**TASK BRIEF**
In the news article on the Elgin Marbles, what recent event did Iemma cite as a parallel?

**TEXT EXCERPT**

= = = = = = =

2007 News

Australian politician backs Greek battle for friezes

A senior Australian politician Tuesday backed Greece in its battle to force Britain to return the Elgin Marbles, priceless ancient Greek friezes held by the British Museum.

During the first ever visit to Australia by a Greek head of government, New South Wales Premier Morris Iemma told Prime Minister Kostas Karamanlis that it was time for London to relinquish the relics, also known as the Parthenon Marbles.

Iemma drew a parallel with the recent return by another London museum of the 19th century remains of a group of Tasmanian Aborigines.

"It is time they did the same for Greece and return the Parthenon Marble," Iemma said at a welcome luncheon held for Karamanlis who was beginning a five-day tour of Australia in Sydney. "I believe the Australian government must renew its efforts to persuade the British authorities to repatriate those unique treasures, and I pledge my government's support and the efforts of all Australians who are friends of Greece," said the leader of Australia's most populous state.

= = = = = = =

**DATA PROVIDED**
Relaxed crystal structures

HgZr(AsO4)2 (C2/m), relaxed in r2SCAN:
{"group": "C2/m", "cell": {"a": 8.929, "b": 5.676, "c": 7.614, "beta": 99.94}, "sites": [["Hg", "2a", 0, 0, 0], ["Zr", "2c", 0, 0, 0.5], ["As", "4i", 0.3255, 0, 0.2772], ["O", "4i", 0.2107, 0, 0.4294], ["O", "4i", 0.2294, 0, 0.0655], ["O", "8j", 0.0627, 0.259, 0.6964]]}

BaZr(AsO4)2 (C2/m), relaxed in r2SCAN:
{"group": "C2/m", "cell": {"a": 8.633, "b": 5.589, "c": 7.992, "beta": 93.53}, "sites": [["Ba", "2c", 0, 0, 0.5], ["Zr", "2a", 0, 0, 0], ["As", "4i", 0.3689, 0, 0.2182], ["O", "4i", 0.233, 0, 0.0586], ["O", "4i", 0.3069, 0, 0.4104], ["O", "8j", 0.4801, 0.2473, 0.1933]]}

ZrGeO4 (P2/c), relaxed in r2SCAN:
{"group": "P2/c", "cell": {"a": 4.788, "b": 5.237, "c": 5.004, "beta": 97.67}, "sites": [["Zr", "2f", 0.5, 0.7215, 0.25], ["Ge", "2e", 0, 0.176, 0.25], ["O", "4g", 0.2299, 0.9226, 0.4849], ["O", "4g", 0.2569, 0.406, 0.404]]}

CdZrTeO6 (P312), relaxed in r2SCAN:
{"group": "P312", "cell": {"a": 5.37, "c": 4.747}, "sites": [["Cd", "1a", 0, 0, 0], ["Zr", "1d", "1/3", "2/3", 0.5], ["Te", "1f", "2/3", "1/3", 0.5], ["O", "6l", 0.3759, 0.0236, 0.2763]]}

HgZrTeO6 (P312), relaxed in r2SCAN:
{"group": "P312", "cell": {"a": 5.413, "c": 4.821}, "sites": [["Hg", "1a", 0, 0, 0], ["Zr", "1d", "1/3", "2/3", 0.5], ["Te", "1f", "2/3", "1/3", 0.5], ["O", "6l", 0.3813, 0.0233, 0.2796]]}

YZr2TaO8 (I-42m), relaxed in r2SCAN:
{"group": "I-42m", "cell": {"a": 5.132, "c": 10.741}, "sites": [["Y", "2a", 0, 0, 0], ["Zr", "4d", 0, 0.5, 0.25], ["Ta", "2b", 0, 0, 0.5], ["O", "8i", 0.2179, 0.2179, 0.4048], ["O", "8i", 0.223, 0.223, 0.1601]]}

YZr2TaO8 (Fmm2), relaxed in r2SCAN:
{"group": "Fmm2", "cell": {"a": 7.046, "b": 7.475, "c": 10.76}, "sites": [["Y", "4a", 0, 0, 0], ["Ta", "4a", 0, 0, 0.5233], ["Zr", "8b", 0.25, 0.25, 0.2518], ["O", "8d", 0.2043, 0, 0.411], ["O", "8c", 0, 0.2316, 0.5996], ["O", "8d", 0.24, 0, 0.1625], ["O", "8c", 0, 0.2095, 0.841]]}

HgZrV2O8 (I-4), relaxed in r2SCAN:
{"group": "I-4", "cell": {"a": 4.934, "c": 11.175}, "sites": [["V", "2a", 0, 0, 0], ["Hg", "2b", 0, 0, 0.5], ["V", "2c", 0, 0.5, 0.25], ["Zr", "2d", 0, 0.5, 0.75], ["O", "8g", 0.2532, 0.1401, 0.0872], ["O", "8g", 0.8304, 0.7593, 0.3219]]}

SrZrV2O8 (I-4), relaxed in r2SCAN:
{"group": "I-4", "cell": {"a": 5.001, "c": 11.332}, "sites": [["V", "2a", 0, 0, 0], ["Sr", "2b", 0, 0, 0.5], ["V", "2c", 0, 0.5, 0.25], ["Zr", "2d", 0, 0.5, 0.75], ["O", "8g", 0.2525, 0.124, 0.0878], ["O", "8g", 0.834, 0.7593, 0.3189]]}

= = = = = = =

**RESPONSE FOR THIS EXERCISE**
Another London museum recently returned the 19th-century remains of a group of Tasmanian Aborigines.